## What you are asked to do
A stretch of the entries below is to be set down exactly, running from the line with "CrB-type YbSi; -;" through the line with "Compound; Symmetry; Case; Theory;", both included, and no other line.

━━ Data for the task

According to r²SCAN, K2NiF4-type dipotassium manganese tetrafluoride has a largest site-resolved magnetic moment of 4.18 μB, a μ_0M_s of 0.00 T and a ferromagnetic stabilization energy relative to the lowest competing magnetic order of -39 meV per magnetic atom. In the lab, it shows an ordered moment of 4.54 μB (K2NiF4 type, single crystal, for Mn, 4.2 K, neutron scattering).

According to r²SCAN+D4, AlOBr (aluminum oxide bromide) (space group Pca21) has a density of 3.38 g cm⁻³ and an E_compound − E_competing phases of 24 meV atom⁻¹.

According to HSE06+D3, Pt2ZrS6 (space group P-31m) has a net spin moment of 0.00 μ_B/atom.

According to r²SCAN, CsCuF6 (space group Pnnm) has an E_compound − E_competing phases of 22 meV atom⁻¹.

Calculated properties

At the r²SCAN level, Pr2AuP2O (C2/m) shows a states at Fermi level with spin-orbit coupling of 0.06 per eV per atom.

Computed values

| Compound | Case | Functional | Remark | Surface excess stress per side of the slab, parallel to the 5.04 Å cell axis (negative if compressive) [N/m] | Surface excess stress per side of the slab, at right angles to the 5.04 Å cell axis (negative if compressive) [N/m] | Unsigned excess shear stress τ per film face along the cell's 5.04 Å side [N/m] |
|---|---|---|---|---|---|---|
| isolated slab with 8 metal-atom layers built from bulk ferroelectric Pca21 Hf₀.₅Zr₀.₅O₂ in the (101) orientation | both faces modified, each with 2 × (2 F replacing one O) per 37 Å² cell, Hf and Zr occupying alternate planes, polar along c | r2SCAN+rVV10 | not checked against measurements; includes the effect of the field from its faces' net charge; it may have no barrier to the lower form; only metastable | -1.78 | -1.54 | 0.28 |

Formula; Symmetry; System; Method; Remark; Result
CrB-type YbSi; -; -; LDA (VWN); -; average electron speed at the Fermi level 1.071 10⁵ m/s
rhombohedral Ca2TiSnO6; R3m, No. 160; -; MACE-MPA-0 (machine-learned potential); -; lowest optical phonon frequency at Γ (imaginary shown as negative) -212.4 cm-1
lead monoxide (PbO); -; free-standing 2D crystal; GGA-PBEsol; -; electron affinity (EA) 2.07 eV
tetragonal W7Mo; P-4m2, No. 115; uniaxial strain ε = -1.5% along [110]; PET-OMat-S (machine-learned potential); -; "energy relative to the unstrained structure 3.281 meV per atom; applied uniaxial stress (σ > 0 for tension) -4.335 GPa"
MnZrPTe2; -; free-standing 2D crystal; DFT-LDA; -; magnetic moment per atom 0.34 μB per atom
LiZnPS4; I-4; at 1 GPa; PET-OMat-S (machine-learned potential); without LO-TO splitting; ω_max(Γ) 533 cm-1
MgZnNI; R3m; -; r2SCAN meta-GGA; -; heat of formation -0.41 eV/atom
RuFe3Si4; R3; +0.5% biaxial strain in the (0001) plane; PET-OMat-S (machine-learned potential); -; V/N 11.7 Å³ per atom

Compound; Symmetry; Case; Theory; Remark; Result; lab value
Ag7Ni3; C2/m; -; MACE-MPA-0 (machine-learned potential); without LO-TO splitting; highest optical phonon frequency at Γ 178 cm^-1; -
tetragonal La₅CoSn; P4/mmm; biaxially strained by -2.4% in the (001) plane; DFT (LDA); -; V/N 26.5 Å^3/atom; -
Na2Zn2GeSn; P-6m2; -; DFT-PBEsol; -; V/N 20.7 Å^3/atom; -
HfZr2Pt4As4; I-42m; -; HSEsol; -; theoretical Eg (direct) 0.855 eV; -
rhombohedral Y₆WO₁₂; R3̄; +2% strain along [0001], no Poisson relaxation; DFT-HSE06; -; theoretical energy band gap 4.69 eV; -
HfZr7C4P; R3m; -; DFT-PBEsol; without LO-TO splitting; highest optical phonon frequency at Γ 598 cm^-1; -
hexagonal Co₁₂Cu₃Pd; P6̄m2; -; DFT (LDA); -; net magnetic moment μ 1.14 Bohr magnetons per atom; -
hexagonal LuAu₂; P6/mmm; +2.4% uniaxial strain parallel to [0001]; r2SCAN+D4; doubtful; strain energy 4.246 meV/atom; -
tetragonal GeSe₂ (germanium diselenide); P4₁2₁2; -; DFT-HSE06; -; "theoretical Eg (direct) 2.468 eV; median photon energy of the optical transitions 5.506 eV"; GeSe2 (P21/c): band gap = 2.5 eV (crystalline)
tetragonal Cr₁₃CoIr₂; P4/mmm; -; DFT-r2SCAN; doubtful; net magnetic moment μ 0.57 Bohr magnetons per atom; -
orthorhombic RuPt₂AgAl₄; Pmmm; -; MACE-MPA-0 (machine-learned potential); without LO-TO splitting; highest optical phonon frequency at Γ 331 cm^-1; -
beta-tungsten diphosphide; -; [100], [001] shear strain component = +1.2%; DFT-r2SCAN; -; "electronic density of states near the Fermi level (within about 0.2 eV) 0.167 states/eV per atom; strain energy 1.097 meV/atom; shear stress component 1.974 GPa"; -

Calculated properties

Q: What does RPBE on r²SCAN geometries give for dissolved Mo in ZrN (Fm-3m) (rich limits set by the pure elements or spontaneous vacancies, ignoring other compounds) (remark: the same calculation in r2SCAN missed its lab check)?
A: The Q (V_Zr mechanism, equilibrium, Zr-rich, from the most stable site) is 5.48 eV and the equilibrium activation energy for diffusion by the Zr vacancy mechanism, relative to its most stable site (N-rich limit) is 3.51 eV.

First-principles data

The (010) surface of Pt3S2Se2Te2 [Cm] (3.8 Å film) was studied in SG4 (remark: doubtful: it includes the strain energy of another functional's geometry), where its E_surf equals 0.5 J m⁻².

Within r2SCAN, the MgZn2Se2Te(100) surface [Imm2] (film thickness 4.1 Å) is found to have an E_surf of 0.3 J m⁻².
Calculations on Ta8HgSe in P4mm (compare: mixture) with LDA against the same mixture yield a formation energy with respect to competing phases (LDA) of 59 meV atom⁻¹.

Calculations on Rh3Sn in I4/mmm with DFT-r2SCAN yield a magnetization M of 0.2 Bohr magnetons per atom.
Simulation summary

compound; symmetry; case; functional; D(E) averaged from about 0.4 eV below to about 0.4 eV above EF [states/eV per atom]
tetragonal AlCu2AuS4; I-42m, tetragonal; Zn-for-Al substitution, on 1 of 4 sublattice sites; AM05; 0.605
tetragonal Ga6ZrMg; P4/mmm, tetragonal; -; DFT-LDA; 0.379
TaW3S5Se3; Pm; -; optB88-vdW; 0.239
orthorhombic Ti3GeN; Cmcm, orthorhombic; -; r2SCAN meta-GGA; 0.518
tetragonal AgPt3La2Si4; P-4m2, tetragonal; -; rVV10; 0.458
Y5Ru2Ga; Fmmm; Cd substituting for Ga, 1 in 4; DFT-LDA; 0.789
hexagonal CuRhMg2Ba4; P-6m2, hexagonal; neutral Rh on the Mg site (next to 3 Rh), cell size N_atoms = 32; WC; 0.739
hexagonal InZr4MgC2; P-6m2, hexagonal; neutral Mg vacancy, cell size N_atoms = 32; HSE06 hybrid DFT; 0.370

Simulation summary

- Na₂CoF₄ in Fd3̄m, #227: r2SCAN+U calculated band gap 4.17 eV
- Co₂FeSbO₆ in R3, #146: r2SCAN+U calculated band gap 2.00 eV
- monoclinic strontium zinc tungstate: hybrid DFT (HSE06) calculated band gap 4.60 eV
- LiZrRuSb in F4̄3m, #216: DFT-PBE calculated band gap 1.21 eV
- Cu₃PSe₃S in Pmn2₁, #31: hybrid DFT (HSE06) calculated band gap 1.42 eV
- RbAcW2O8 in I-4: hybrid DFT (HSE06) calculated band gap 5.82 eV
- Mg₃SiO₄F₂ in Pnma, #62: hybrid DFT (HSE06) calculated band gap 7.19 eV
- Ta₅Ge₄ in I4/m, #87: DFT (r2SCAN) calculated band gap 0.00 eV
- Ba₂Pd₂Ge in Fdd2, #43: DFT (r2SCAN) calculated band gap 0.00 eV
- barium calcium carbonate (BaCa(CO₃)₂) in R3m, #160: hybrid DFT (HSE06) calculated band gap 5.97 eV
- Rb₂SnBr₅Cl in Cm, #8: hybrid DFT (HSE06) calculated band gap 2.32 eV
- Lu₃HgC in Pm3̄m, #221: DFT (r2SCAN) calculated band gap 0.00 eV
- PbCr₂Se₄ in P2/m, #10: DFT (r2SCAN) calculated band gap 0.00 eV
- K₂Sr₂NF₃ in R3̄m, #166, start: HSE06: GW (G0W0 from HSE06) calculated band gap 3.44 eV
- KIF in I4/mmm, #139: hybrid DFT (HSE06) calculated band gap 1.99 eV
- La₂Co₂O₅ in Ima2, #46: hybrid DFT (HSE06) calculated band gap 3.36 eV
- niobium oxide triiodide (NbOI₃) in C2, #5: hybrid DFT (HSE06) calculated band gap 1.53 eV
- thorium oxydifluoride (ThOF₂) in Pnma, #62: r2SCANh calculated band gap 6.57 eV
- LiCaAs in Pnma, #62: an optimally tuned hybrid with spin-orbit coupling calculated band gap 2.02 eV
- SrLaFe₂O₆ in Cm, #8: r2SCAN+U calculated band gap 0.07 eV
- spinel HgAl₂Se₄: hybrid DFT (HSE06) calculated band gap 1.44 eV
- vacancy-ordered double perovskite rubidium hexachloropalladate in Fm3̄m, #225: hybrid DFT (HSE06) calculated band gap 2.27 eV
- rubidium tetrachloroaurate (RbAuCl₄) in C2/c, #15: hybrid DFT (HSE06) calculated band gap 3.18 eV [measured: optical gap = 2.37 eV (layered ABX4 type, monoclinic, powder absorption spectroscopy)]
- Cs₂ZnSiTe₄ in C222, #21: hybrid DFT (HSE06) calculated band gap 1.20 eV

| crystal | functional | remark | shortest adatom–Rh bond length at the saddle point of the hop with the lowest activation energy [Å] | vertical distance above the clean surface's outermost atom at the saddle of the minimum-barrier hop [Å] | Bader charge at the saddle point of the lowest-barrier hop [e] | unsigned Hirshfeld spin moment of the adatom in the transition state for the easiest hop [μB] |
|---|---|---|---|---|---|---|
| isolated Cu_ad on Rh(111) with a 1/4 ML C adlayer | GGA-PBEsol | the added element's arrangement is assumed | 2.41 | 0.95 | 0.31 | 0.00 |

Calculated properties

As measured, NbC (Fm-3m) has a C44 of 150 GPa (rock salt, single crystal), a Poisson's ratio of 0.227 and a Debye temperature of 761 K (calorimetric, per gram-atom basis, average or preferred value, low-temperature heat capacity). r2SCAN+rVV10 gives rock salt niobium(IV) carbide (Fm-3m, No. 225) a c44 of 173.4 GPa, a νH of 0.231, a longitudinal acoustic velocity (polycrystalline average) of 8.799 km/s, a S-wave velocity of the polycrystalline material of 5.206 km/s and a θD^el of 762.9 K.
HSE06 gives an isolated sheet of Mo2SeTe3 (uniaxial strain of +0.5% parallel to the shortest primitive vector) a calculated bandgap of 1.6 eV.
LAK predicts that TlLiBr2 (P4/mmm, No. 123) (remark: doubtful: it includes the strain energy of another functional's geometry) has a formation energy from the elements of -1.3 eV atom⁻¹.
PBEsol predicts that an isolated sheet of Ta2PdS5Se (uniaxial strain of +2% parallel to the shortest primitive vector) (remark: doubtful) has a work function Φ of 5.5 eV.
rigid-ion Morse (force field) predicts that TiZrCa2O6 (P4/mmm, No. 123) (under an applied pressure of 9 GPa) has a mean atomic volume of 12 Å3/atom.
Experiment gives SiO2 (hexagonal quartz-like) a density of 2.65 g/cm³. PBE predicts that silicon dioxide (SiO2) (C2, No. 5) has a unit-cell edge length a of 7.661 Å, a unit-cell edge length b of 12.05 Å, a unit cell dimension c of 4.959 Å, a density of 1.903 g cm⁻³, a mean nearest-neighbour (NN) spacing of 1.627 Å and an angle β between the conventional lattice vectors a and c of 113.7 deg.
HSE06@PBE gives an isolated sheet of GeSb2Se4 (biaxial in-plane strain ε = -0.75%) (remark: doubtful) an ionisation energy of 5.0 eV.
PBEsol predicts that GaNi2Sb (Pmn21, No. 31) (+2.4% (001) biaxial strain) has a mean atomic volume of 15 Å3/atom.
WNi2Au in P4/mmm was studied in LDA, where its formation energy equals -0.01 eV/atom.
Within SevenNet-0 (machine-learned potential), Sr2ZnCuO4 in Amm2 is found to have a formation energy of -1.87 eV/atom.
At the PBEsol level, a neutral vacant Al site in LaYAl2O6 (R32) (calculated in a cell of 40 atoms) shows a net spin magnetization integrated over the cell of 2.981 Bohr magnetons and a max. atomic spin moment ms of 0.363 Bohr magnetons.
Experiment gives undoped MgTiO3 (R-3) a band gap of 3.7 eV (298 K). At the PBEsol level, a neutral vacant O site (3-fold site) in MgTiO3 (C2/m) (calculated in a cell of 30 atoms) shows a calculated largest energy gap near the Fermi level of 2.417 eV and a calculated highest occupied to lowest unoccupied eigenvalue gap of 0.055 eV.
At the PBEsol+D3 level, a (11-20)-oriented slab of GaAlAs2 (≈10-Å-thick layer, film plane {110} in the underlying cubic frame, outermost As exchanged for P) shows an E_vac − E_VBM of 5.31 eV.
At the MACE-MPA-0 (machine-learned potential) level, Ag2In2TeSe3 (Fmm2) shows a K0 of 39 GPa.
At the PET-OMat-S (machine-learned potential) level, K4I3Cl (Im-3m) shows a ΔEf of -1.62 eV per atom.
According to PBEsol, substitutional Co on the Si site (next to 3 Si and 1 Sn) in SnSi3 (R3m) (on 1 of 21 sublattice sites) has a unit-cell parameter a of 4.006 Å, a unit-cell parameter c of 19.68 Å, an average nearest-neighbor distance at the 4-coordinate dopant site of 2.282 Å and a relative change in volume per atom of -2.231 %.
According to PBE, substitutional Ta on the Zr site (site 3 of 3) in Hf2Zr3NbN6 (P3m1) (16.7% Ta-doped) has a density of states N(E) averaged over approximately EF ± 0.4 eV of 0.282 states/eV per atom.
In experiments on CdZn3O4 (alloy, P63mc), the band gap is 2.46 eV (film, near-band-edge luminescence). At the HSE06@PBE level, CdZn3O4 (Pm) shows a calculated largest energy gap near the Fermi level of 1.937 eV and a calculated highest occupied to lowest unoccupied eigenvalue gap of 1.937 eV.
According to PBEsol, an AuBi2(111) slab (Fm-3m) (12.3 Å thin film) (remark: doubtful: it includes the strain energy of another functional's geometry) has a surface formation energy of 0.58 J m⁻².
At the SCAN level, substitutional As on the N site (next to 3 Hf and 3 Zr) in HfZrTiN3 (P3m1) (on 1 of 12 sublattice sites) shows a density of states N(E) averaged over approximately EF ± 0.4 eV of 0.367 states/eV per atom.
At the HSE03 level, cubic Li2S shows a calculated band gap of 4.14 eV.
At the PBEsol level, a Ge2STe(11-20) slab (R3m) (4.0 Å thin film) shows an E_vac − E_VBM of 4.93 eV.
Calculated properties

r2SCAN+D4 gives the point defect C_N (site 1 of 3) in BaSi6N8 (Imm2) (6.25% C) a net spin moment of the cell of 1 μB and a largest spin moment on one atom of 0.334 μB.

PBEsol predicts that the neutral point defect Va_N (site 2 of 8) in Mg3ZnSi4N8 (P1) (32-atom cell) has a net spin moment of the cell of 1 μB and a largest spin moment on one atom of 0.068 μB.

Calculated properties

1. Ba2IrAu in Fm-3m: DFT (PBE) heat of formation -0.28 eV atom⁻¹
2. La3ScO6 in Ia-3: DFT (r2SCAN) heat of formation -3.65 eV atom⁻¹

crystal, functional, remark, activation barrier from the separately adsorbed reactants [eV]
"conversion of surface-bound cyclo[C(CHCH)CCHCHCHCH] to cyclo[C(CHCH)CCCHCHCH] by O adatoms, with OH* as co-product, on Mo(321)", r2SCAN+rVV10//rev-vdW-DF2, the same calculation in rev-vdW-DF2 missed its lab check, 1.14
elementary step CCHOH* + O* → CCHO* + OH* on Ru(0001), r2SCAN+rVV10//rev-vdW-DF2, the same calculation in rev-vdW-DF2 missed its lab check; the top lies below the separated reactants or products, 0.53
the reaction cyclo[CH(O)CH2CH2CHCHCH]* + O* → cyclo[CH(O)CH2CHCHCHCH]* + OH* on Rh(111), RPBE//rev-vdW-DF2, -, 1.36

━━━━

## Response box
CrB-type YbSi; -; -; LDA (VWN); -; average electron speed at the Fermi level 1.071 10⁵ m/s
rhombohedral Ca2TiSnO6; R3m, No. 160; -; MACE-MPA-0 (machine-learned potential); -; lowest optical phonon frequency at Γ (imaginary shown as negative) -212.4 cm-1
lead monoxide (PbO); -; free-standing 2D crystal; GGA-PBEsol; -; electron affinity (EA) 2.07 eV
tetragonal W7Mo; P-4m2, No. 115; uniaxial strain ε = -1.5% along [110]; PET-OMat-S (machine-learned potential); -; "energy relative to the unstrained structure 3.281 meV per atom; applied uniaxial stress (σ > 0 for tension) -4.335 GPa"
MnZrPTe2; -; free-standing 2D crystal; DFT-LDA; -; magnetic moment per atom 0.34 μB per atom
LiZnPS4; I-4; at 1 GPa; PET-OMat-S (machine-learned potential); without LO-TO splitting; ω_max(Γ) 533 cm-1
MgZnNI; R3m; -; r2SCAN meta-GGA; -; heat of formation -0.41 eV/atom
RuFe3Si4; R3; +0.5% biaxial strain in the (0001) plane; PET-OMat-S (machine-learned potential); -; V/N 11.7 Å³ per atom

Compound; Symmetry; Case; Theory; Remark; Result; lab value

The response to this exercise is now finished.